Large deviations for Markov chain Monte Carlo methods
Seminar in Insurance and Economics
SPEAKER: Pierre Nyquist (KTH Royal Institute of Technology).
TITLE: Large deviations for Markov chain Monte Carlo methods: the surprisingly curious case of the Metropolis-Hastings algorithm.
ABSTRACT: Markov chain Monte Carlo (MCMC) methods have become the workhorse for numerical computations in a range of scientific disciplines, e.g., computational chemistry and physics, statistics, and machine learning. The performance of MCMC methods has therefore become an important topic within (applied probability) and statistics. In particular, when the underlying distribution one is trying to sample from becomes sufficiently complex, convergence speed and/or the cost per iteration becomes an issue for most MCMC methods. The analysis, and subsequently design, of MCMC methods has to a large degree relied on classical tools used to determine the speed of convergence of Markov chains, e.g., mixing times, spectral gap and functional inequalities (Poincaré, log-Sobolev). An alternative avenue is to use the theory of large deviations for empirical measures. In this talk I will first give a general outline of this approach to analysing MCMC methods, along with some recent examples. I will then consider the specific case of the Metropolis-Hastings algorithm, the most classical amongst all MCMC methods and a foundational building block for many more advanced methods.

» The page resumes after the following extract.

Simulation summary

## SeTe2Zn3 in P3m1, neutral Se self-interstitial (Se_i), simulation box of 24 atoms
DFT (r2SCAN) results
maximum host-atom displacement: 1.362 Å

## Ti5Ge3 in P63/mcm, neutral N interstitial, 32-atom cell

Despite the simplicity of this method, it turns out that the theoretical analysis of it is still a rich area, and from the large deviation perspective it is surprisingly difficult to treat. As a first step we show a large deviation principle for the underlying Markov chain, extending the celebrated Donsker-Varadhan theory. Time permitted I will also discuss ongoing and future work on using this result for better understanding both the Metropolis-Hastings method and more advanced methods, such as approximate Bayesian computation (ABC-MCMC) and the Metropolis-adjusted Langevin algorithm (MALA).
The talk is primarily based on join work with Federica Milinanni (KTH). It will be entirely self-contained and no previous knowledge of the theory of large deviations is necessary.